For those interested in a supreme lesson in the art of negotiation, I have a wonderful story for you.
Still warm from the glow of the spot light of the constitutional court Bathabile Dlamini is our heroine, the earstwhile damsel in charge of the Department of Social Development who absolutely loves KFC and thinking about social grants, has been played like the fiddle.
10 points Monopoly Capital 0 – SASSA.
We begin our story while ago. Our heroine, tasked a very pompous sounding Ministerial Committee with the task of reviewing the payment mechanism and organisation responsible for the issuing of cash to some 16,000,000 South Africans. This payment is called a social grant. These social grants are constitutionally mandated, and are paid on a monthly basis to all deserving gogo’s, single mothers and child headed households, among others. So this Ministerial Committee sat, some times for weeks at a time taking copious notes, minuting all the ebb and flow of their learned discussions coming up with a fabulous conclusion and a solution that could be presented to their leader on the best way forward…….. Hold on……. No they didn’t….. They sat, that I’m sure of. I am also sure of the endless amount of KFC that was consumed during these meetings, chicken bones probably filling the dustbins, belts groaning under the strain of yet another streetwise 2. Washed down by copious little plastic cups of soft drinks filled to the brim from 2L coke bottles haphazardly laid out on a trestle table with no table cloth. At the end of these sessions, the one thing they did was say to the incumbent supplier – Cash Payment Solutions, that their contract to supply this service to the 16,000,000 South Africans, was coming to an end and their relationship would not continue at all from 1 April 2017.
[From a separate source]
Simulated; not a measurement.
{"formula": "Na3SrB5O10", "space_group": "P-1", "property": "relaxed structure and formation energy", "method": {"name": "r²SCAN", "program": "dft", "known_error": "On oxides and halides in our tests, it missed measured formation enthalpies by 0.07 eV per atom and volumes by 1% on average. Its competing phases and elements may have used any of our builds. Put on one zero, their energies agreed within 0.13 meV per atom in nine of ten, but about one magnetic run in fifty ended in another state."}, "notes": ["A learned potential took the relaxation's first steps, and DFT finished it. No distortion of lower symmetry was looked for, except any that an order of spins or orbitals brings, so the crystal may be unstable against one.", "The hull is built from a list of measured and predicted phases of these elements, in the same method. Most of those were relaxed by a learned potential and then loosely by DFT, which in a few left the potential's cell as it was.", "A label such as Na1 counts that element's sites, in the structure's order.", "The formation energy is relative to bcc Na, fcc Sr (ferromagnetic in r²SCAN, unlike the real metal; the moments lower that metal by about 8 meV per Sr atom), α-rhombohedral B and O₂ molecules.", "Our list of phases has no other structure of this formula, so none was compared.", "The gap in r²SCAN is typically 20 to 30% too narrow, by our tests."], "values": {"formation_energy_eV_per_atom": -2.615, "energy_above_hull_meV_per_atom": 0, "cohesive_energy_eV_per_atom": 6.0, "band_gap_eV": 5.25, "gap_is_direct": false, "least_direct_gap_eV": 5.37, "density_g_per_cm3": 2.78, "volume_Å3_per_atom": 11.66, "magnetic_order": "none", "dimensions_of_bonding": 3, "is_polar": false, "nearest_neighbours_Å": {"B–O": 1.32, "Na–O": 2.24, "Sr–O": 2.46}, "neighbours": {"Na1": "7 O at 2.34 to 2.99 Å [1 more O at 3.39 Å]", "Na2": "6 O (5 at 2.26 to 2.63 and 1 at 3.20 Å) [2 more O at 3.30 to 3.33 Å]", "Na3": "6 O at 2.24 to 2.70 Å", "Sr": "8 O at 2.46 to 2.78 Å", "B1, B2, B4 and B5": "3 O at 1.32 to 1.42 Å", "B3": "4 O (1 at 1.45, 2 at 1.47 and 1 at 1.48 Å)", "O1": "1 B at 1.33 Å, 3 Na (1 at 2.43, 1 at 2.55 and 1 at 2.99 Å) and 2 Sr at 2.62 and 2.70 Å", "O2": "1 B at 1.33 Å, 3 Na (1 at 2.40, 1 at 2.45 and 1 at 2.59 Å) and 1 Sr at 2.71 Å", "O3 and O9": "2 B at 1.38 to 1.47 Å (124 to 126° apart) and 2 Na (1 at 2.33 to 2.34 and 1 at 2.63 to 2.70 Å)", "O4 and O8": "2 B at 1.39 to 1.48 Å (125° apart), 1 Na at 2.40 to 2.41 Å and 1 Sr at 2.59 to 2.78 Å", "O5": "2 B at 1.40 Å (122° apart) and 2 Na at 2.43 and 2.54 Å", "O6": "2 B at 1.42 Å (122° apart), 1 Sr at 2.62 Å and 1 Na at 3.20 Å", "O7": "1 B at 1.33 Å, 2 Na at 2.26 and 2.68 Å and 1 Sr at 2.48 Å", "O10": "1 B at 1.32 Å, 2 Na at 2.24 and 2.29 Å and 1 Sr at 2.46 Å"}, "shortest_distances_of_other_pairs_Å": {"Na–B": 2.76, "Sr–B": 2.93, "Na–Na": 3.18, "Na–Sr": 3.25}, "lowest_mixture_of_other_formulas": [{"formula": "NaBO2", "space_group": "R-3c", "share_of_atoms": 0.632, "formation_energy_eV_per_atom": -2.435, "structure_is_from": "the Materials Project"}, {"formula": "SrB2O4", "space_group": "P2_1/c", "share_of_atoms": 0.368, "formation_energy_eV_per_atom": -2.923, "structure_is_by_analogy": true}], "energy_above_that_mixture_meV_per_atom": 0}, "measured": ["Measured at 250 K: a = 7.279 Å, b = 7.601 Å, c = 9.735 Å, α = 81.09°, β = 70.57° and γ = 61.67° (Wu et al., Acta Crystallographica C, 2008; COD 2016663). The relaxed volume is 0.9% smaller. In the measured cell, the relaxed fractional coordinates put every atom within 0.06 Å of its measured place.", "Measured: volume 11.75 Å³/atom (200 K, diffraction).", "Measured: volume 11.83 Å³/atom (293 K, diffraction)."], "structure": {"cell": {"a": 7.265, "b": 7.565, "c": 9.702, "alpha": 80.89, "beta": 70.58, "gamma": 61.78}, "sites": [["Na", "2i", 0.1526, 0.4959, 0.3359], ["Na", "2i", 0.2058, 0.2822, 0.9479], ["Na", "2i", 0.2777, 0.0161, 0.6147], ["Sr", "2i", 0.213, 0.9475, 0.2751], ["B", "2i", 0.139, 0.6763, 0.5802], ["B", "2i", 0.1603, 0.7496, 0.046], ["B", "2i", 0.3032, 0.6261, 0.7865], ["B", "2i", 0.3874, 0.335, 0.636], ["B", "2i", 0.4919, 0.7713, 0.8774], ["O", "2i", 0.0127, 0.7944, 0.4981], ["O", "2i", 0.0212, 0.7781, 0.1799], ["O", "2i", 0.1579, 0.6512, 0.9376], ["O", "2i", 0.1708, 0.7504, 0.6876], ["O", "2i", 0.2341, 0.4675, 0.564], ["O", "2i", 0.3205, 0.8195, 0.0108], ["O", "2i", 0.3348, 0.1995, 0.1427], ["O", "2i", 0.4091, 0.4122, 0.7479], ["O", "2i", 0.4706, 0.6883, 0.7697], ["O", "2i", 0.4945, 0.8573, 0.3959]], "relaxed_in": "r²SCAN", "before_relaxation": {"source": "a measured one from the Crystallography Open Database", "space_group": "P-1", "cell": {"a": 7.279, "b": 7.601, "c": 9.735, "alpha": 81.09, "beta": 70.57, "gamma": 61.67}, "sites": [["Na", "2i", 0.1557, 0.4947, 0.3367], ["Na", "2i", 0.21, 0.2745, 0.951], ["Na", "2i", 0.2799, 0.0146, 0.6148], ["Sr", "2i", 0.2138, 0.946, 0.2751], ["B", "2i", 0.1393, 0.6766, 0.5818], ["B", "2i", 0.1562, 0.751, 0.0474], ["B", "2i", 0.3019, 0.6277, 0.7872], ["B", "2i", 0.3865, 0.3369, 0.6374], ["B", "2i", 0.4899, 0.7739, 0.8788], ["O", "2i", 0.013, 0.7946, 0.5], ["O", "2i", 0.0225, 0.7795, 0.1816], ["O", "2i", 0.1567, 0.6536, 0.9387], ["O", "2i", 0.1678, 0.7515, 0.6905], ["O", "2i", 0.2353, 0.4693, 0.5646], ["O", "2i", 0.3165, 0.8224, 0.0118], ["O", "2i", 0.3399, 0.1937, 0.1436], ["O", "2i", 0.407, 0.4138, 0.7495], ["O", "2i", 0.4697, 0.688, 0.7716], ["O", "2i", 0.4957, 0.8546, 0.3954]]}}, "notes_on_the_results": {"notes": ["Through its 7 O, Na1 shares a face with 1 Na, edges with 1 Na, 2 Sr and 3 B, and corners with 4 Na, 2 Sr and 4 B. Through its 6 O, Na2 shares edges with 1 Na, 1 Sr and 2 B, and corners with 3 Na (Na–O–Na 99 to 115°), 2 Sr and 6 B. Through its 6 O, Na3 shares a face with 1 Sr, edges with 2 Na, 1 Sr and 1 B, and corners with 3 Na (Na–O–Na 97 to 114°), 1 Sr and 6 B. Through its 8 O, Sr shares a face with 1 Na, edges with 4 Na, 1 Sr and 3 B, and corners with 5 Na and 5 B. Through its 3 to 4 O, each B shares edges with 0 to 2 Na and 0 to 1 Sr, and corners with 2 to 5 Na, 0 to 2 Sr and 2 to 4 B (B–O–B 122 to 126°).", "The SrB₂O₄ in the mixture lies 7 meV per atom below a measured form, which is in space group Pbcn (COD 2004652).", "The relaxed crystal is itself among the listed phases, one from the Materials Project, and the Materials Project or the COD lists a sample in its space group.", "No moments survive from a start with parallel spins.", "The band gap is indirect, from the zone-boundary point k = (0, 0.5, 0.5) to Γ. The least direct gap lies at Γ. Here k is in the reciprocal axes of the conventional cell."]}, "run_times": {"relaxation_and_ground_state": ["The learned potential PET-MAD, first guess at the structure, which DFT may not use (38 atoms): 31 s on 4 vCPUs (Intel Xeon).", "r²SCAN single point, 2 runs (38 atoms): 13 s (24 k-points, spin-polarised) and 22 s (100 k-points) on 16 vCPUs (AMD EPYC).", "r²SCAN relaxation (38 atoms, 24 k-points, 7 steps): 15 s on 16 vCPUs (AMD EPYC).", "r²SCAN single point with band energies, 2 runs (38 atoms, 24 k-points): 15 s (bands at 29 k-points) and 22 s (bands at 105 k-points) on 16 vCPUs (AMD EPYC).", "Together these used 25 vCPU-minutes."]}}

Enter Serge Belemant, Wits Alumnus, who is the Chairman of the business who was charged with the task of paying the gogo’s and the other deserving South Africans. He says, ‘cool’, and walks away hands in his pockets into the sunset, a sneaky grin on his face. This sneaky grin is not misplaced dear reader, oh no. In a nutshell, paying 16,000,000 gogo’s some cash on a monthly basis is a fabulously difficult task – systems, solutions, data, hosting, code, schema are words that come to mind. To put is simply, how do you know which gogo you have already paid and which gogos you are yet to pay? Do they have an ID book? Are they dead? Are they sick and wont be able to get to the cashiers desk? How far in advance do you send the cash? How do you send the cash? How much do you send? You get the picture….. Jump back to the room with the 2l coke bottles and the belts groaning, faces covered in 11 secret herbs and spices, people scratching their heads, some even hitting their heads because the weave is too tight and tell me in what universe this this collection of comrades think they would be able to emulate even a fraction of the service performed by CPS? Not this one.
They didn’t, because they couldn’t and that is why they have failed.
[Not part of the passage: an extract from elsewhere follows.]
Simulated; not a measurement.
{"series": "Responses to fields and strains: Hf0.5Zr0.5O2 with 4 X on cation sites, 2 Ce on cation sites and 2 anion vacancies, in a cell of 32 formula units, stress-free", "what_changes": "the element X", "about": "These values are gathered from the members' own records, and the series may have further members that aren't given here. A pair of members is compared in the methods that have both. The methods disagree on it if two put it in opposite orders, each by more than any stated margin, and it's otherwise too close to tell if one is within that margin. Signs are counted likewise. A percentage is null where the mean size is within the margin. Agreement between methods doesn't show that they're right.", "quantities": [{"quantity": "the polar phase's mean static permittivity", "methods_and_checks": ["DFT, for one domain at 0 K, from structures that the learned potential PET-MAD proposed. Each functional has its own relaxations. Against measurements, the static permittivity of stress-free cells in r²SCAN+rVV10 had errors of −31 to +145% (8 values) in HfO2 and its alloys and −11 to +27% (6 values) in ZrO2 and its alloys."], "members": [{"member": "Al", "note": "In r²SCAN and HSE06 the polar cell lies 25 to 30% of the way from the pure phase to the tetragonal phase, so its piezoelectric constants can be far from an undistorted one's.", "r²SCAN+rVV10": 26.7, "r²SCAN": 28.3, "PBEsol": 28.3, "LDA": 27.0, "HSE06": 28.3}, {"member": "Y", "note": "In every method the polar cell lies 37 to 39% of the way from the pure phase to the tetragonal phase, so its piezoelectric constants can be far from an undistorted one's.", "r²SCAN+rVV10": 28.1, "r²SCAN": 29.0, "PBEsol": 30.7, "HSE06": 27.7}, {"member": "La", "note": "In every method the polar cell lies 36 to 40% of the way from the pure phase to the tetragonal phase, so its piezoelectric constants can be far from an undistorted one's.", "r²SCAN+rVV10": 26.5, "r²SCAN": 27.7, "PBEsol": 28.1, "LDA": 25.9, "HSE06": 27.2}, {"member": "Gd", "note": "In every method the polar cell lies 42 to 43% of the way from the pure phase to the tetragonal phase, so its piezoelectric constants can be far from an undistorted one's.", "r²SCAN+rVV10": 38.1, "r²SCAN": 35.1, "HSE06": 32.4}], "agreement": {"margin": 0.3, "all methods": {"on_each_member's_sign": {"agree": 4, "disagree": 0}, "on_each_pair's_order": {"agree": 4, "disagree": 1, "too_close_to_tell": 1}}, "r²SCAN against r²SCAN+rVV10": {"on_each_member's_sign": {"agree": 4, "disagree": 0}, "on_each_pair's_order": {"agree": 5, "disagree": 0, "too_close_to_tell": 1}, "mean_difference": 0.175, "mean_absolute_difference_as_percent_of_the_mean_size": 5.6, "mean_absolute_difference_in_changes_between_members_as_percent_of_their_mean_size": 39.0}, "HSE06 against r²SCAN+rVV10": {"on_each_member's_sign": {"agree": 4, "disagree": 0}, "on_each_pair's_order": {"agree": 4, "disagree": 1, "too_close_to_tell": 1}, "mean_difference": -0.95, "mean_absolute_difference_as_percent_of_the_mean_size": 7.0, "mean_absolute_difference_in_changes_between_members_as_percent_of_their_mean_size": 63.5}, "PBEsol against r²SCAN+rVV10": {"on_each_member's_sign": {"agree": 3, "disagree": 0}, "on_each_pair's_order": {"agree": 2, "disagree": 0, "too_close_to_tell": 1}, "mean_difference": 1.93, "mean_absolute_difference_as_percent_of_the_mean_size": 7.1, "mean_absolute_difference_in_changes_between_members_as_percent_of_their_mean_size": 62.5}, "LDA against r²SCAN+rVV10": {"on_each_member's_sign": {"agree": 2, "disagree": 0}, "on_each_pair's_order": {"agree": 0, "disagree": 0, "too_close_to_tell": 1}, "mean_difference": -0.15, "mean_absolute_difference_as_percent_of_the_mean_size": 1.7, "mean_absolute_difference_in_changes_between_members_as_percent_of_their_mean_size": null}}}, {"quantity": "the polar phase's e33, in C/m²", "methods_and_checks": ["DFT, for one domain at 0 K, from structures that the learned potential PET-MAD proposed. Each functional has its own relaxations. Signs are for an axis along the polarisation, as counted from the fluorite structure. This quantity wasn't checked against measurements in HfO2 or ZrO2."], "members": [{"member": "Al", "note": "In r²SCAN and HSE06 the polar cell lies 25 to 30% of the way from the pure phase to the tetragonal phase, so its piezoelectric constants can be far from an undistorted one's.", "r²SCAN+rVV10": -2.12, "r²SCAN": -1.97, "PBEsol": -2.09, "LDA": -2.16, "HSE06": -2.5}, {"member": "Y", "note": "In every method the polar cell lies 37 to 39% of the way from the pure phase to the tetragonal phase, so its piezoelectric constants can be far from an undistorted one's.", "r²SCAN+rVV10": -0.57, "r²SCAN": -0.36, "PBEsol": -0.37, "HSE06": -0.22}, {"member": "La", "note": "In every method the polar cell lies 36 to 40% of the way from the pure phase to the tetragonal phase, so its piezoelectric constants can be far from an undistorted one's.", "r²SCAN+rVV10": -0.7, "r²SCAN": -0.69, "PBEsol": -0.65, "LDA": -0.65, "HSE06": -0.87}, {"member": "Gd", "note": "In every method the polar cell lies 42 to 43% of the way from the pure phase to the tetragonal phase, so its piezoelectric constants can be far from an undistorted one's.", "r²SCAN+rVV10": -1.2, "r²SCAN": -0.76, "HSE06": -0.41}], "agreement": {"margin": 0.015, "all methods": {"on_each_member's_sign": {"agree": 4, "disagree": 0}, "on_each_pair's_order": {"agree": 5, "disagree": 1}}, "r²SCAN against r²SCAN+rVV10": {"on_each_member's_sign": {"agree": 4, "disagree": 0}, "on_each_pair's_order": {"agree": 6, "disagree": 0}, "mean_difference": 0.203, "mean_absolute_difference_as_percent_of_the_mean_size": 17.6, "mean_absolute_difference_in_changes_between_members_as_percent_of_their_mean_size": 26.2}, "HSE06 against r²SCAN+rVV10": {"on_each_member's_sign": {"agree": 4, "disagree": 0}, "on_each_pair's_order": {"agree": 5, "disagree": 1}, "mean_difference": 0.148, "mean_absolute_difference_as_percent_of_the_mean_size": 36.8, "mean_absolute_difference_in_changes_between_members_as_percent_of_their_mean_size": 78.3}, "PBEsol against r²SCAN+rVV10": {"on_each_member's_sign": {"agree": 3, "disagree": 0}, "on_each_pair's_order": {"agree": 3, "disagree": 0}, "mean_difference": 0.0933, "mean_absolute_difference_as_percent_of_the_mean_size": 8.3, "mean_absolute_difference_in_changes_between_members_as_percent_of_their_mean_size": 11.0}, "LDA against r²SCAN+rVV10": {"on_each_member's_sign": {"agree": 2, "disagree": 0}, "on_each_pair's_order": {"agree": 1, "disagree": 0}, "mean_difference": 0.005, "mean_absolute_difference_as_percent_of_the_mean_size": 3.2, "mean_absolute_difference_in_changes_between_members_as_percent_of_their_mean_size": 6.3}}}, {"quantity": "the polar phase's d33 with its plane clamped, in pm/V", "methods_and_checks": ["DFT, for one domain at 0 K, from structures that the learned potential PET-MAD proposed. Each functional has its own relaxations. Signs are for an axis along the polarisation, as counted from the fluorite structure. This quantity wasn't checked against measurements in HfO2 or ZrO2."], "members": [{"member": "Al", "note": "In r²SCAN and HSE06 the polar cell lies 25 to 30% of the way from the pure phase to the tetragonal phase, so its piezoelectric constants can be far from an undistorted one's.", "r²SCAN+rVV10": -6.18, "r²SCAN": -6.02, "PBEsol": -6.31, "LDA": -6.18, "HSE06": -8.75}, {"member": "Y", "note": "In every method the polar cell lies 37 to 39% of the way from the pure phase to the tetragonal phase, so its piezoelectric constants can be far from an undistorted one's.", "r²SCAN+rVV10": -1.4, "r²SCAN": -0.82, "PBEsol": -0.88, "HSE06": -0.44}, {"member": "La", "note": "In every method the polar cell lies 36 to 40% of the way from the pure phase to the tetragonal phase, so its piezoelectric constants can be far from an undistorted one's.", "r²SCAN+rVV10": -1.91, "r²SCAN": -1.9, "PBEsol": -1.8, "LDA": -1.73, "HSE06": -2.33}, {"member": "Gd", "note": "In every method the polar cell lies 42 to 43% of the way from the pure phase to the tetragonal phase, so its piezoelectric constants can be far from an undistorted one's.", "r²SCAN+rVV10": -2.95, "r²SCAN": -1.75, "HSE06": -0.78}], "agreement": {"margin": 0.05, "all methods": {"on_each_member's_sign": {"agree": 4, "disagree": 0}, "on_each_pair's_order": {"agree": 5, "disagree": 1}}, "r²SCAN against r²SCAN+rVV10": {"on_each_member's_sign": {"agree": 4, "disagree": 0}, "on_each_pair's_order": {"agree": 5, "disagree": 1}, "mean_difference": 0.488, "mean_absolute_difference_as_percent_of_the_mean_size": 15.7, "mean_absolute_difference_in_changes_between_members_as_percent_of_their_mean_size": 25.9}, "HSE06 against r²SCAN+rVV10": {"on_each_member's_sign": {"agree": 4, "disagree": 0}, "on_each_pair's_order": {"agree": 5, "disagree": 1}, "mean_difference": 0.035, "mean_absolute_difference_as_percent_of_the_mean_size": 49.2, "mean_absolute_difference_in_changes_between_members_as_percent_of_their_mean_size": 101.4}, "PBEsol against r²SCAN+rVV10": {"on_each_member's_sign": {"agree": 3, "disagree": 0}, "on_each_pair's_order": {"agree": 3, "disagree": 0}, "mean_difference": 0.167, "mean_absolute_difference_as_percent_of_the_mean_size": 8.0, "mean_absolute_difference_in_changes_between_members_as_percent_of_their_mean_size": 13.6}, "LDA against r²SCAN+rVV10": {"on_each_member's_sign": {"agree": 2, "disagree": 0}, "on_each_pair's_order": {"agree": 1, "disagree": 0}, "mean_difference": 0.09, "mean_absolute_difference_as_percent_of_the_mean_size": 2.2, "mean_absolute_difference_in_changes_between_members_as_percent_of_their_mean_size": 4.2}}}, {"quantity": "the tetragonal phase's mean static permittivity", "methods_and_checks": ["DFT, for one domain at 0 K, from structures that the learned potential PET-MAD proposed. Each functional has its own relaxations. Against measurements, the static permittivity of stress-free cells in r²SCAN+rVV10 had errors of −31 to +145% (8 values) in HfO2 and its alloys and −11 to +27% (6 values) in ZrO2 and its alloys."], "members": [{"member": "Al", "note": "In every method the tetragonal cell has distorted with the cell's own period, and only 36 to 56% of the Hf and Zr that could have eight bonds keep them. That can halve its permittivity.", "r²SCAN+rVV10": 26.4, "r²SCAN": 26.9, "PBEsol": 28.5, "LDA": 27.7, "HSE06": 26.0}, {"member": "Y", "note": "In every method the tetragonal cell has distorted with the cell's own period, and only 46 to 56% of the Hf and Zr that could have eight bonds keep them. That can halve its permittivity.", "r²SCAN+rVV10": 27.2, "r²SCAN": 28.7, "PBEsol": 29.2, "LDA": 27.4, "HSE06": 27.3}, {"member": "La", "note": "In every method the tetragonal cell has distorted with the cell's own period, and only 26 to 46% of the Hf and Zr that could have eight bonds keep them. That can halve its permittivity.", "r²SCAN+rVV10": 31.6, "r²SCAN": 32.1, "PBEsol": 33.7, "LDA": 29.1, "HSE06": 30.4}, {"member": "Gd", "note": "In every method the tetragonal cell has distorted with the cell's own period, and only 46 to 51% of the Hf and Zr that could have eight bonds keep them. That can halve its permittivity.", "r²SCAN+rVV10": 27.7, "r²SCAN": 29.4, "PBEsol": 29.6, "LDA": 27.1, "HSE06": 28.1}], "agreement": {"margin": 0.3, "all methods": {"on_each_member's_sign": {"agree": 4, "disagree": 0}, "on_each_pair's_order": {"agree": 3, "disagree": 1, "too_close_to_tell": 2}}, "r²SCAN against r²SCAN+rVV10": {"on_each_member's_sign": {"agree": 4, "disagree": 0}, "on_each_pair's_order": {"agree": 6, "disagree": 0}, "mean_difference": 1.05, "mean_absolute_difference_as_percent_of_the_mean_size": 3.7, "mean_absolute_difference_in_changes_between_members_as_percent_of_their_mean_size": 28.6}, "PBEsol against r²SCAN+rVV10": {"on_each_member's_sign": {"agree": 4, "disagree": 0}, "on_each_pair's_order": {"agree": 6, "disagree": 0}, "mean_difference": 2.03, "mean_absolute_difference_as_percent_of_the_mean_size": 7.2, "mean_absolute_difference_in_changes_between_members_as_percent_of_their_mean_size": 4.3}, "LDA against r²SCAN+rVV10": {"on_each_member's_sign": {"agree": 4, "disagree": 0}, "on_each_pair's_order": {"agree": 3, "disagree": 1, "too_close_to_tell": 2}, "mean_difference": -0.4, "mean_absolute_difference_as_percent_of_the_mean_size": 4.1, "mean_absolute_difference_in_changes_between_members_as_percent_of_their_mean_size": 75.8}, "HSE06 against r²SCAN+rVV10": {"on_each_member's_sign": {"agree": 4, "disagree": 0}, "on_each_pair's_order": {"agree": 6, "disagree": 0}, "mean_difference": -0.275, "mean_absolute_difference_as_percent_of_the_mean_size": 1.9, "mean_absolute_difference_in_changes_between_members_as_percent_of_their_mean_size": 32.9}}}, {"quantity": "the monoclinic phase's mean static permittivity", "methods_and_checks": ["DFT, for one domain at 0 K, from structures that the learned potential PET-MAD proposed. Each functional has its own relaxations. Against measurements, the static permittivity of stress-free cells in r²SCAN+rVV10 had errors of −31 to +145% (8 values) in HfO2 and its alloys and −11 to +27% (6 values) in ZrO2 and its alloys."], "members": [{"member": "Al", "r²SCAN+rVV10": 19.3, "r²SCAN": 19.6, "PBEsol": 20.4, "LDA": 19.5, "HSE06": 19.0}, {"member": "Y", "note": "In every method the monoclinic cell lies 25 to 34% of the way from the pure phase to the tetragonal phase, so its permittivity can be far from an undistorted one's.", "r²SCAN+rVV10": 19.4, "r²SCAN": 19.4, "PBEsol": 19.9, "HSE06": 18.6}, {"member": "La", "r²SCAN+rVV10": 20.7, "r²SCAN": 21.3, "PBEsol": 21.6, "LDA": 20.3, "HSE06": 20.6}, {"member": "Gd", "r²SCAN+rVV10": 19.4, "r²SCAN": 19.9, "PBEsol": 20.3, "LDA": 19.2, "HSE06": 19.2}], "agreement": {"margin": 0.2, "all methods": {"on_each_member's_sign": {"agree": 4, "disagree": 0}, "on_each_pair's_order": {"agree": 3, "disagree": 1, "too_close_to_tell": 2}}, "r²SCAN against r²SCAN+rVV10": {"on_each_member's_sign": {"agree": 4, "disagree": 0}, "on_each_pair's_order": {"agree": 3, "disagree": 0, "too_close_to_tell": 3}, "mean_difference": 0.35, "mean_absolute_difference_as_percent_of_the_mean_size": 1.8, "mean_absolute_difference_in_changes_between_members_as_percent_of_their_mean_size": 47.6}, "PBEsol against r²SCAN+rVV10": {"on_each_member's_sign": {"agree": 4, "disagree": 0}, "on_each_pair's_order": {"agree": 3, "disagree": 0, "too_close_to_tell": 3}, "mean_difference": 0.85, "mean_absolute_difference_as_percent_of_the_mean_size": 4.3, "mean_absolute_difference_in_changes_between_members_as_percent_of_their_mean_size": 42.9}, "HSE06 against r²SCAN+rVV10": {"on_each_member's_sign": {"agree": 4, "disagree": 0}, "on_each_pair's_order": {"agree": 3, "disagree": 0, "too_close_to_tell": 3}, "mean_difference": -0.35, "mean_absolute_difference_as_percent_of_the_mean_size": 1.8, "mean_absolute_difference_in_changes_between_members_as_percent_of_their_mean_size": 52.4}, "LDA against r²SCAN+rVV10": {"on_each_member's_sign": {"agree": 3, "disagree": 0}, "on_each_pair's_order": {"agree": 2, "disagree": 0, "too_close_to_tell": 1}, "mean_difference": -0.133, "mean_absolute_difference_as_percent_of_the_mean_size": 1.3, "mean_absolute_difference_in_changes_between_members_as_percent_of_their_mean_size": 42.9}}}]}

Waiting in the wings is another South African saint, The Chief Justice, Mogeng Mogeng. A true South African in every sense of the word, incredibly successful, articulate and quite clearly has the best interests of the Country at heart. Nailed Jacob Zuma and found him to have breached his oath of office (we will tackle that another time), so we like this fellow. He summons Bathabile Dlamini to Bloem for a show down, why you ask? Because she has run the Department of Social Development into the ground and the court finds the following, “This court and the whole country are now confronted with a situation where the executive arm of government admits that it is not able to fulfil its constitutional and statutory obligations to provide for the social assistance of its people”, “And in the deepest and the most shaming of ironies, it now seeks to rely on a private corporate entity with no discernible commitment to transformative empowerment to get it out of this predicament”. After Jacob Zuma’s state of the nation speech, doesn’t this hit you in the face with irony? They couldn’t find a single company with the technical skill and experience to perform the task of giving money to deserving citizens. Not a single one with any BEE credentials fit for the task. They hadn’t been able to educate a single person or group to the level of competence required even with the coffers of the country wide open and promises of rapid transformation over more than 2 decades.
This is a stunning victory for capitalism, sheer hard work and the art of the deal. Waiting in the wings for sure and certain failure of the Ministerial panto, Serge gets a call that I could only imagine went like this. “Hallo, Mr Serge pleze come back”. Serge being the gent he is says, “Only with the greatest of pleasure, Madame” – the grin on his face now a beaming smile from ear to ear. Just before he ends the call he also mentions in passing that the terms of the agreement, on the 11th hour with chaos erupting across the country, have now changed some what. “CPS will now be charging 30% more per social grant payment”, around R16.50 per person per payment every month for the next 5 years. This in the context of a KFC task team setup to eradicate this cost altogether. The art of the deal, pure and simple, and surely the nail in the coffin on the political career of someone who spends waaay too much time at Saxonwold Shebeen.
And in an even more stunning twist, the Constitutional Court have now given Bathabile Dlamini 2 weeks to come up with reasons as to why she shouldn’t be personally liable for wasting their time and ours and the gogo’s.